For more than 350 years, it had been the Holy Grail of mathematics. In 1637, Pierre de Fermat, a French magistrate and mathematician, claimed that equations of the form x² + y² = z² (as in the Pythagorean theorem) have no positive whole-number solutions when the exponent is greater than 2. "I have discovered a truly marvelous proof of this," he wrote in a math book, "but this margin is too small to contain it." Those words tempted generations of scholars into a seemingly hopeless quest to prove Fermat's Last Theorem—and generated hundreds of solutions, all of them wrong.
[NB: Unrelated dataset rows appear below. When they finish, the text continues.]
With r2SCANh, we obtain for CuNbO3 (C2/m) an ε_s of 17.3. With HSEsol, we obtain for V2O5 (P4/n) an ε_s of 31.3. As measured, V2O5 (Pmmn) has a static permittivity of 14. Calculations on La3In5O12 (Ia-3d) with r2SCAN0 yield an ε_s of 13.8. With HSE06+D3, we obtain for chalcopyrite GaLiTe₂ an ε_s of 8.6.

When rhombohedral SrIn [R3̄m] (started as R-3m) is calculated with r2SCAN, the bulk elastic modulus is 24 GPa.

We ran PET-OMAD-S (machine-learned potential) on TaVS5 [P-1] and found that its volume per atom is 18 Å3/atom.

When tetragonal Au₅Cu₃ [I4mm] is calculated with HSE06, the calculated band-gap energy is 0.0 eV.

We ran PBEsol on C15 UAl₂ (+1.6% uniaxial strain along [001]) and found that its volume per atom is 19 Å3/atom.

We ran vdW-DF3-opt1 on rhombohedral KPdF₆ [R3̄m] (-2.4% uniaxial strain along [1-100]) and found that its N(E) within ~0.2 eV of EF is 1.084 states/eV per atom.

When AgCuCl6 [P312] is calculated with r2SCAN, the heat of formation is -0.3 eV atom⁻¹.

We ran optB86b-vdW on orthorhombic CO₂ [Cmce] (at 1 GPa) (remark: without LO-TO splitting) and found that its top zone-centre optical mode is 2353 cm^-1. As measured, CO2 (alpha-CO2 (cubic), Pa-3) has a highest zone-centre phonon of 2344 cm⁻¹ (film, 65 K, infrared transmission spectroscopy).

We ran PBEsol on tetragonal Ba₂LuO₃F [P4/nmm] and found that its calculated direct band gap is 3.014 eV.

We ran LDA on GaSbAl4N2P4 [Cm] and found that its electron band mass is 0.33 m₀.

When tetragonal YZn₂Ga₂ [I4/mmm] is calculated with LDA (VWN), the N(E) within ~0.2 eV of EF is 0.245 states/eV per atom.

When Ga5N3As2 [R3m] is calculated with r2SCAN, the heat of formation is -0.2 eV atom⁻¹.

We ran TASK on tetragonal Ni₅AlSe₂ [I4/mmm] and found that its reflectance (589 nm) is 57.47 %, its index of refraction n for 589 nm light is 2.609, its extinction coefficient at 589 nm is 3.393, its index of refraction n for 193 nm light is 1.891 and its extinction coefficient at 193 nm is 1.385.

1. amorphous gallium zinc oxide with an atomic Ga:Zn ratio of 5:1, O atom (neighbours Ga at 1.85 Å (which has 4 O), Ga at 1.90 Å (4 O), Zn at 2.16 Å (4 O), Ga at 2.17 Å (4 O); 2.48 Å from the defect) at an O vacancy holding one H (charge 0; as H on metal; the missing O was bonded to 2 Ga and 1 Zn; nearest metals Ga at 1.8 Å, Zn at 2.0 Å, Ga at 2.2 Å, Ga at 2.6 Å and Ga at 2.8 Å): DFT-r2SCAN (remark: not checked against measurements; a learned potential made the glass; this form is never the stable one in HSE06) ¹⁷O Fermi contact term -61.5 MHz, principal ¹⁷O hyperfine coupling constant of smallest magnitude -55.2 MHz, ¹⁷O hyperfine principal value (intermediate in magnitude) -55.4 MHz, largest-magnitude ¹⁷O A-tensor principal component -73.8 MHz
2. amorphous indium gallium oxide with an atomic In:Ga ratio of 1:2, O atom (neighbours Ga at 1.89 Å (which has 4 O), Ga at 2.01 Å (5 O), In at 2.16 Å (5 O), In at 2.37 Å (3 O); 4.93 Å from the defect) at an O vacancy holding one H (charge 0; as H on metal; the missing O was bonded to 2 In and 1 Ga; nearest metals Ga at 1.6 Å, In at 2.2 Å, In at 2.7 Å, Ga at 3.1 Å and Ga at 3.4 Å): LAK on r²SCAN geometries (remark: not checked against measurements; a learned potential made the glass; this form is never the stable one in HSE06) ¹⁷O Fermi contact term -77.0 MHz, principal ¹⁷O hyperfine coupling constant of smallest magnitude -67.0 MHz, ¹⁷O hyperfine principal value (intermediate in magnitude) -67.0 MHz, largest-magnitude ¹⁷O A-tensor principal component -98.0 MHz
3. low-density amorphous InGaZnO$_{4}$ (5.53 g/cm³), O atom (neighbours Zn at 2.05 Å (which has 4 O), In at 2.06 Å (5 O), In at 2.10 Å (4 O), Zn at 2.16 Å (5 O); 3.43 Å from the defect) at an O vacancy holding one H (charge 0; as H on metal; the missing O was bonded to 2 In and 1 Ga; nearest metals In at 1.9 Å, Ga at 2.0 Å, In at 2.2 Å, Zn at 3.9 Å and Zn at 3.9 Å): HSE06 on r²SCAN geometries (remark: not checked against measurements; a learned potential made the glass; this form is never the stable one in HSE06) ¹⁷O Fermi contact term -43.9 MHz, principal ¹⁷O hyperfine coupling constant of smallest magnitude -33.4 MHz, ¹⁷O hyperfine principal value (intermediate in magnitude) -33.6 MHz, largest-magnitude ¹⁷O A-tensor principal component -64.8 MHz
4. a-In–Ga–Zn–O with cation ratio In:Ga:Zn = 1:3:6, O atom (neighbours Ga at 1.85 Å (which has 4 O), Zn at 1.97 Å (5 O), Zn at 1.99 Å (4 O), Zn at 2.19 Å (5 O); 2.39 Å from the defect) at interstitial H (charge 0; as H on metal; nearest metals Zn at 1.8 Å, Zn at 2.4 Å, Ga at 2.7 Å, Ga at 2.8 Å and In at 3.3 Å): HSE06 on r²SCAN geometries (remark: a learned potential made the glass; the structure isn't a minimum in HSE06; this form is never the stable one in HSE06) ¹⁷O Fermi contact term -49.5 MHz, principal ¹⁷O hyperfine coupling constant of smallest magnitude -31.7 MHz, ¹⁷O hyperfine principal value (intermediate in magnitude) -31.9 MHz, largest-magnitude ¹⁷O A-tensor principal component -84.9 MHz
5. amorphous indium gallium oxide with an atomic In:Ga ratio of 1:1, O atom (neighbours Ga at 1.83 Å (which has 3 O), In at 2.35 Å (7 O), In at 2.38 Å (7 O), In at 2.45 Å (6 O); 2.94 Å from the defect) at an O vacancy (charge +1; the missing O was bonded to 1 In and 2 Ga; nearest metals Ga at 1.7 Å, Ga at 1.8 Å, In at 2.5 Å, In at 3.5 Å and In at 3.8 Å): LAK on r²SCAN geometries (remark: not checked against measurements; a learned potential made the glass; this form is never the stable one in HSE06) ¹⁷O Fermi contact term -45.8 MHz, principal ¹⁷O hyperfine coupling constant of smallest magnitude -24.7 MHz, ¹⁷O hyperfine principal value (intermediate in magnitude) -24.9 MHz, largest-magnitude ¹⁷O A-tensor principal component -87.9 MHz
6. a-In–Ga–Zn–O with cation ratio In:Ga:Zn = 5:1:6, O atom (neighbours Ga at 1.94 Å (which has 4 O), Zn at 1.99 Å (4 O), Zn at 2.00 Å (4 O), Zn at 2.10 Å (4 O); 2.54 Å from the defect) at interstitial H (charge 0; as H on metal; nearest metals Ga at 1.8 Å, Zn at 2.6 Å, Zn at 2.7 Å, Ga at 2.7 Å and In at 3.1 Å): DFT-r2SCAN (remark: a learned potential made the glass; this form is never the stable one in HSE06) ¹⁷O Fermi contact term -30.3 MHz, principal ¹⁷O hyperfine coupling constant of smallest magnitude -18.7 MHz, ¹⁷O hyperfine principal value (intermediate in magnitude) -18.8 MHz, largest-magnitude ¹⁷O A-tensor principal component -53.6 MHz
7. a-In–Ga–Zn–O with cation ratio In:Ga:Zn = 1:1:2, O atom (neighbours Zn at 1.94 Å (which has 4 O), In at 2.16 Å (6 O), In at 2.21 Å (4 O), In at 2.22 Å (5 O); 2.89 Å from the defect) at an O vacancy holding two H (charge +1; as H2; the missing O was bonded to 2 In and 2 Zn; nearest metals In at 2.1 Å, Zn at 2.3 Å, In at 2.6 Å, Zn at 3.0 Å and Ga at 3.4 Å): LAK on r²SCAN geometries (remark: not checked against measurements; a learned potential made the glass; it may ionize in a larger cell; this form is never the stable one in HSE06) ¹⁷O Fermi contact term -95.0 MHz, principal ¹⁷O hyperfine coupling constant of smallest magnitude -86.0 MHz, ¹⁷O hyperfine principal value (intermediate in magnitude) -86.0 MHz, largest-magnitude ¹⁷O A-tensor principal component -112 MHz
8. amorphous gallium zinc oxide with an atomic Ga:Zn ratio of 2:1, O atom (neighbours Ga at 1.89 Å (which has 3 O), Ga at 1.89 Å (4 O), Ga at 1.89 Å (3 O); 2.65 Å from the defect) at an O vacancy holding one H (charge 0; as H on metal; the missing O was bonded to 2 Ga and 1 Zn; nearest metals Zn at 1.9 Å, Ga at 2.0 Å, Ga at 2.5 Å, Ga at 2.7 Å and Ga at 3.2 Å): LAK on r²SCAN geometries (remark: not checked against measurements; a learned potential made the glass; this form is never the stable one in HSE06) ¹⁷O Fermi contact term -78.0 MHz, principal ¹⁷O hyperfine coupling constant of smallest magnitude -61.0 MHz, ¹⁷O hyperfine principal value (intermediate in magnitude) -62.0 MHz, largest-magnitude ¹⁷O A-tensor principal component -111 MHz
9. amorphous In-Zn oxide (In:Zn = 1:2), O atom (neighbours Zn at 2.00 Å (which has 4 O), Zn at 2.03 Å (5 O), Zn at 2.04 Å (4 O), In at 2.19 Å (5 O); 2.38 Å from the defect) with the most spin in its sphere at interstitial H (charge 0; as H on metal; nearest metals Zn at 1.7 Å, Zn at 1.8 Å, Zn at 2.5 Å, Zn at 3.1 Å and In at 3.3 Å): HSE06 on r²SCAN geometries (remark: a learned potential made the glass; the structure isn't a minimum in HSE06; this form is never the stable one in HSE06) ¹⁷O Fermi contact term -30.0 MHz, principal ¹⁷O hyperfine coupling constant of smallest magnitude 14.0 MHz, ¹⁷O hyperfine principal value (intermediate in magnitude) 14.0 MHz, largest-magnitude ¹⁷O A-tensor principal component -119 MHz
10. amorphous Ga-Zn oxide (Ga:Zn = 1:2), O atom (neighbours Ga at 1.93 Å (which has 4 O), Zn at 1.98 Å (4 O), Zn at 2.12 Å (5 O), Ga at 2.18 Å (5 O); H at 2.29 Å; 2.29 Å from the defect) at interstitial H (charge 0; as H on metal; nearest metals Zn at 1.7 Å, Ga at 1.9 Å, Ga at 2.7 Å, Zn at 2.9 Å and Ga at 2.9 Å): LAK on r²SCAN geometries (remark: a learned potential made the glass; the structure isn't a minimum in HSE06; this form is never the stable one in HSE06) ¹⁷O Fermi contact term -54.0 MHz, principal ¹⁷O hyperfine coupling constant of smallest magnitude -20.0 MHz, ¹⁷O hyperfine principal value (intermediate in magnitude) -20.0 MHz, largest-magnitude ¹⁷O A-tensor principal component -122 MHz
11. amorphous Ga2O3, O atom (neighbours Ga at 1.82 Å (which has 3 O), Ga at 1.87 Å (5 O), Ga at 1.89 Å (5 O); 3.2 Å from the defect) at an O vacancy (charge +1; the missing O was bonded to 3 Ga; nearest metals Ga at 1.8 Å, Ga at 1.9 Å, Ga at 2.2 Å, Ga at 3.4 Å and Ga at 3.5 Å): HSE06 on r²SCAN geometries (remark: not checked against measurements; a learned potential made the glass; this form is never the stable one in HSE06) ¹⁷O Fermi contact term -47.9 MHz, principal ¹⁷O hyperfine coupling constant of smallest magnitude -40.1 MHz, ¹⁷O hyperfine principal value (intermediate in magnitude) -40.4 MHz, largest-magnitude ¹⁷O A-tensor principal component -63.2 MHz
12. a-In–Ga–Zn–O with cation ratio In:Ga:Zn = 5:1:3, O atom (neighbours Zn at 1.96 Å (which has 4 O), In at 2.09 Å (6 O), In at 2.17 Å (3 O), In at 2.55 Å (6 O); 4.23 Å from the defect) at an O vacancy holding one H (charge 0; as H on metal; the missing O was bonded to 2 In, 1 Ga and 1 Zn; nearest metals Ga at 2.0 Å, In at 2.1 Å, In at 2.2 Å, Zn at 2.4 Å and In at 3.4 Å): DFT-r2SCAN (remark: not checked against measurements; a learned potential made the glass; this form is never the stable one in HSE06) ¹⁷O Fermi contact term -28.1 MHz, principal ¹⁷O hyperfine coupling constant of smallest magnitude -17.7 MHz, ¹⁷O hyperfine principal value (intermediate in magnitude) -17.9 MHz, largest-magnitude ¹⁷O A-tensor principal component -48.8 MHz
13. a-In–Ga–Zn–O with cation ratio In:Ga:Zn = 2:3:1, O atom (neighbours Ga at 1.88 Å (which has 4 O), Ga at 2.09 Å (3 O), Zn at 2.12 Å (5 O), In at 2.16 Å (4 O); 2.49 Å from the defect) at an O vacancy (charge +1; the missing O was bonded to 1 In and 2 Ga; nearest metals Ga at 1.7 Å, In at 2.1 Å, Ga at 2.3 Å, Ga at 3.2 Å and Ga at 3.7 Å): HSE06 on r²SCAN geometries (remark: not checked against measurements; a learned potential made the glass; this form is never the stable one in HSE06) ¹⁷O Fermi contact term -64.5 MHz, principal ¹⁷O hyperfine coupling constant of smallest magnitude -56.7 MHz, ¹⁷O hyperfine principal value (intermediate in magnitude) -56.8 MHz, largest-magnitude ¹⁷O A-tensor principal component -80.2 MHz
14. amorphous indium gallium oxide with an atomic In:Ga ratio of 1:5, O atom (neighbours Ga at 1.84 Å (which has 3 O), Ga at 1.89 Å (4 O), Ga at 1.99 Å (5 O); 2.83 Å from the defect) at an O vacancy (charge +1; the missing O was bonded to 3 Ga; nearest metals Ga at 1.8 Å, Ga at 1.8 Å, Ga at 2.0 Å, Ga at 3.3 Å and Ga at 3.5 Å): HSE06 on r²SCAN geometries (remark: not checked against measurements; a learned potential made the glass; this form is never the stable one in HSE06) ¹⁷O Fermi contact term -55.7 MHz, principal ¹⁷O hyperfine coupling constant of smallest magnitude -45.4 MHz, ¹⁷O hyperfine principal value (intermediate in magnitude) -46.6 MHz, largest-magnitude ¹⁷O A-tensor principal component -75.2 MHz
15. a-In–Ga–Zn–O with cation ratio In:Ga:Zn = 1:1:4, O atom (neighbours Zn at 1.92 Å (which has 3 O), Zn at 1.98 Å (4 O), Zn at 2.02 Å (4 O), In at 2.20 Å (6 O); 3.52 Å from the defect) at an O vacancy (charge +1; the missing O was bonded to 4 Zn; nearest metals Zn at 2.0 Å, Zn at 2.1 Å, Zn at 2.2 Å, Zn at 3.2 Å and Zn at 3.3 Å): LAK on r²SCAN geometries (remark: not checked against measurements; a learned potential made the glass; this form is never the stable one in HSE06) ¹⁷O Fermi contact term -23.9 MHz, principal ¹⁷O hyperfine coupling constant of smallest magnitude -18.3 MHz, ¹⁷O hyperfine principal value (intermediate in magnitude) -18.4 MHz, largest-magnitude ¹⁷O A-tensor principal component -35.0 MHz
16. a-In–Ga–Zn–O with cation ratio In:Ga:Zn = 1:3:2, O atom (neighbours Ga at 1.89 Å (which has 3 O), Ga at 1.91 Å (4 O), Zn at 2.07 Å (4 O), In at 2.48 Å (6 O); 3.22 Å from the defect) at an O vacancy (charge +1; the missing O was bonded to 2 Ga and 1 Zn; nearest metals Ga at 1.7 Å, Zn at 2.9 Å, Ga at 3.0 Å, Ga at 3.1 Å and Ga at 3.3 Å): HSE06 on r²SCAN geometries (remark: not checked against measurements; a learned potential made the glass; this form is never the stable one in HSE06) ¹⁷O Fermi contact term -55.5 MHz, principal ¹⁷O hyperfine coupling constant of smallest magnitude -45.2 MHz, ¹⁷O hyperfine principal value (intermediate in magnitude) -45.6 MHz, largest-magnitude ¹⁷O A-tensor principal component -75.7 MHz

Calculated properties

When CaAg3Al3 (P21/m) is calculated with DFT-r2SCAN, the spectral width of the hyperbolic regime is 0.00 eV and the mean imaginary part of the interband dielectric function from 800 to 2500 nm is 32. When ordered CdGeAs0.5P1.5 (C2) is calculated with DFT-r2SCAN, the avg. Bader vol. (Cd) is 21.7 Å^3, the avg. Bader vol. (Ge) is 17.5 Å^3, the avg. Bader vol. (As) is 28.2 Å^3 and the avg. Bader vol. (P) is 26.1 Å^3. We ran r2SCAN+SOC on Bi12GeO20 (I23) and found that its valence-band spin-splitting energy is 2 meV and its spin-splitting energy ΔE (CB) is 180 meV. We ran DFT-r2SCAN on Hf4Co4Ge7 (I4/mmm) and found that its density of states at the Fermi energy including spin-orbit interaction is 0.46 per eV per atom. We ran DFT-r2SCAN on CuMgGe2O6 (C2/c) (remark: elastically unstable) and found that its D_calc is 4.96 g/cc. When TiTa4B6 (Cmmm) is calculated with DFT-r2SCAN, the avg. Bader vol. (Ti) is 8.5 Å^3, the avg. Bader vol. (Ta) is 12.9 Å^3 and the avg. Bader vol. (B) is 9.3 Å^3. We ran DFT-r2SCAN on BaAl2GeSi (P3m1) and found that its unsigned quadrupole coupling constant (QCC) of Ge is 1.37 MHz, its maximum germanium nuclear quadrupole resonance (NQR) frequency is 0.228 MHz, its Vzz(Si) is -0.80 ×10²¹ V/m² and its η of the EFG at Si is 0.00. When Lu2Co17 (P63/mmc) is calculated with DFT-r2SCAN, the avg. Bader vol. (Lu) is 13.6 Å^3 and the avg. Bader vol. (Co) is 12.1 Å^3. We ran DFT-r2SCAN on CaCuZnSi2 (I-4m2) and found that its optical absorption per unit volume of a small spherical particle in water between 400 and 700 nm is 11 μm²/μm³ and its optical absorption per unit volume of a small spherical particle in water between 700 and 1350 nm is 8.7 μm²/μm³. We ran r2SCAN+rVV10 on LiBaSbCl6 (P312) and found that its conduction-band effective mass parallel to the ab plane is 1.1 m0 and its c-axis electron effective mass is 0.81 m0. When CeNi5 (P6/mmm) is calculated with DFT-r2SCAN, the saturation magnetic polarisation Js is 0.16 T and the spin polarization at the Fermi level is -53 %. We ran DFT-r2SCAN on MgIr2In4 (R-3m) and found that its R at λ = 450 nm is 57 %, its R at λ = 550 nm is 57 %, its R at λ = 633 nm is 62 % and its R at λ = 650 nm is 63 %.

Calculated properties

Q: What does PBE give for trigonal GeSi3 (No. 156) (-1.2% biaxial strain in the (0001) plane)?
A: The harmonic mean of the directional hole effective masses is 0.205 m_0, the total energy per atom referenced to zero strain is 4.029 meV atom⁻¹ and the average in-plane normal stress (+ tensile, − compressive) is -2.593 GPa.

Task: estimate the LAK result for Ta3Al3C5 (P63/mmc).
Answer: computed band-gap energy 0.0 eV

Task: estimate the LDA result for monoclinic Ga-Al compound GaAl (No. 8) (remark: doubtful: it includes the strain energy of another functional's geometry).
Answer: enthalpy of formation 0.0 eV atom⁻¹

Task: estimate the PET-MAD-S 1.6+D3(BJ) (machine-learned potential) result for Mg3SSe2 (P3m1).
Answer: lowest zone-centre optic mode frequency (negative when imaginary) 48.56 1/cm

Mathematicians were thus amazed and elated by an electronic message zapped through Internet, the worldwide computer network, last June 23: "F.L.T. proved by Wiles." Just that quickly, a shy, bespectacled Princeton professor named Andrew Wiles was catapulted from obscurity to fame. Working feverishly and in secret—and without a computer—for seven years in his attic, Wiles, the 40-year-old British son of an Oxford theologian, had apparently proved Fermat's theorem using math unheard of in Fermat's day. His solution filled 200 pages. How did he feel about his achievement? Said Wiles: "There is a sense of loss, actually." Once he finishes a more detailed version of his proof, Wiles will be able to catch up on life with his wife and two young daughters—and look for new mysteries to solve.